Google’s TurboQuant revealed
Google’s new TurboQuant quantization system reportedly trims memory use by ~6x and speeds inference up to ~8x — it’s already in production on models like Llama 3.1 and Mistral 7B (youtube.com). Media analysis says this shifts the economics toward small language models for routine enterprise tasks and claims SLMs now handle roughly 75% of enterprise AI workloads (youtube.com).

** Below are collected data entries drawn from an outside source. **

Task: estimate the r²SCAN+U result for Ni3F8 in P2.
Answer: magnetic moment per atom 0.0 μB/atom

Task: estimate the r2SCAN result for Sc2Pt2Al in No. 71 (treated as non-magnetic).
Answer: volume 18 Å3/atom

Task: estimate the PBEsol, Reuss's bound at 300 K result for chalcopyrite MgSiAs2 in No. 122.
Answer: Reuss-averaged bulk modulus at 300 K (PBEsol) 60 GPa

Task: estimate the r2SCAN result for Y2Cr2C3 in C2/m.
Answer: ρ 5.59 g/cm3, cohesive energy (E_coh) 5.78 eV per atom and density of states at the Fermi level 0.408 per eV per atom

Q: What does r²SCAN+rVV10 with independent particles and HSE06's gap, at long wavelengths give for K2AgAuCl6 in No. 12 (gap: HSE06, wavelength: 589, thickness: 500)?
A: The index of refraction n(λ → ∞) at the independent-particle level is 2.57 and the long-wavelength birefringence in the independent-particle approximation is 1.120.

Q: What does r2SCAN give for UO in R-3m?
A: The magnetic moment per atom is 1.1 μB/atom.

Q: What does r²SCAN+D4 give for C6O6N3I3 in No. 15?
A: The volume is 19 Å3/atom.
As measured, it has a volume of 19.36 Å³/atom (293 K, diffraction).

Task: estimate the r²SCAN+rVV10 result for DyLuS3 in R32 (remark: 4f moments left out).
Answer: magnetic moment per atom 0.0 μB/atom

Task: estimate the r2SCAN result for Rh3Sb in No. 221.
Answer: rigidity modulus 113 GPa and modulus of elasticity in tension 291 GPa

Q: What does r²SCAN+rVV10 give for Sc2OCl in P-3m1?
A: The ρ is 3.57 g/cm3, the decomposition energy (negative if stable) is 49 meV/atom, the cohesive energy (E_coh) is 5.61 eV per atom and the density of states at the Fermi level is 0.35 per eV per atom.

Q: What does DFT (r²SCAN) give for TlCu2O4 in No. 15 (start: r²SCAN)?
A: The r²SCAN bandgap before the G₀W₀ correction is 0.25 eV.

Task: estimate the r²SCAN+U result for Fe3TiO6 in No. 1.
Answer: largest site-resolved magnetic moment 3.91 μB, magnetic polarization J 0.45 T and lowest energy among non-FM spin configurations, referenced to FM -126 meV per magnetic atom

Q: What does PBE give for Mn2Ga in P6/mmm?
A: The ρ is 7.58 g/cm3, the decomposition energy (negative if stable) is 86 meV/atom, the cohesive energy (E_coh) is 3.48 eV per atom and the density of states at the Fermi level is 0.67 per eV per atom.

Task: estimate the r2SCAN result for Bi3O3(OH)F2 in No. 8 (treated as non-magnetic).
Answer: calculated bandgap energy 3.5 eV

Task: estimate the DD-r²SCANH with spin-orbit coupling result for perovskite YGaO3 in Pnma.
Answer: excess of the smallest direct bandgap over the fundamental bandgap at the DD-r2SCANH level 0.00 eV

Task: estimate the r2SCAN result for CsRhF7 in No. 146.
Answer: calculated direct gap Eg^dir 0.30 eV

Google Research published a dedicated blog post on March 24, 2026 announcing TurboQuant and named Amir Zandieh and Vahab Mirrokni as lead authors, with the work slated for presentation at ICLR 2026 and related methods scheduled for AISTATS 2026 (research.google). The underlying paper, “TurboQuant: Online Vector Quantization with Near-optimal Distortion Rate,” appeared on arXiv on April 28, 2025 and reports achieving “absolute quality neutrality” for KV-cache quantization at about 3.5 bits per channel and only marginal quality loss at 2.5 bits per channel (arxiv.org). TurboQuant’s method is explicitly two-stage: an initial high-quality PolarQuant scalar quantizer applied after a random rotation, followed by a 1-bit Quantized Johnson-Lindenstrauss (QJL) transform on the residual to produce an unbiased inner-product estimator and near-optimal distortion rates (arxiv.org). Open-source reimplementations appeared within days, including a PyTorch port that validated TurboQuant on models such as Qwen2.5 on consumer GPUs and community efforts to port the algorithm into Triton kernels for Gemma hardware were documented in developer blogs and GitHub repositories (github.com) (dejan.ai). Infrastructure reporters modelled downstream economics, with VentureBeat estimating material inference-cost reductions (reporting potential cost cuts in the neighborhood of 50% in some setups) and Forbes warning the efficiency gains could paradoxically raise total DRAM demand as more workloads become feasible to run at scale (venturebeat.com) (forbes.com). Google’s post frames TurboQuant as targeted at KV-cache and vector search problems and community write-ups say production-ready code is expected to follow in the coming quarter, with several independent implementations already demonstrating the technique outside Google labs (research.google) (renovateqr.com).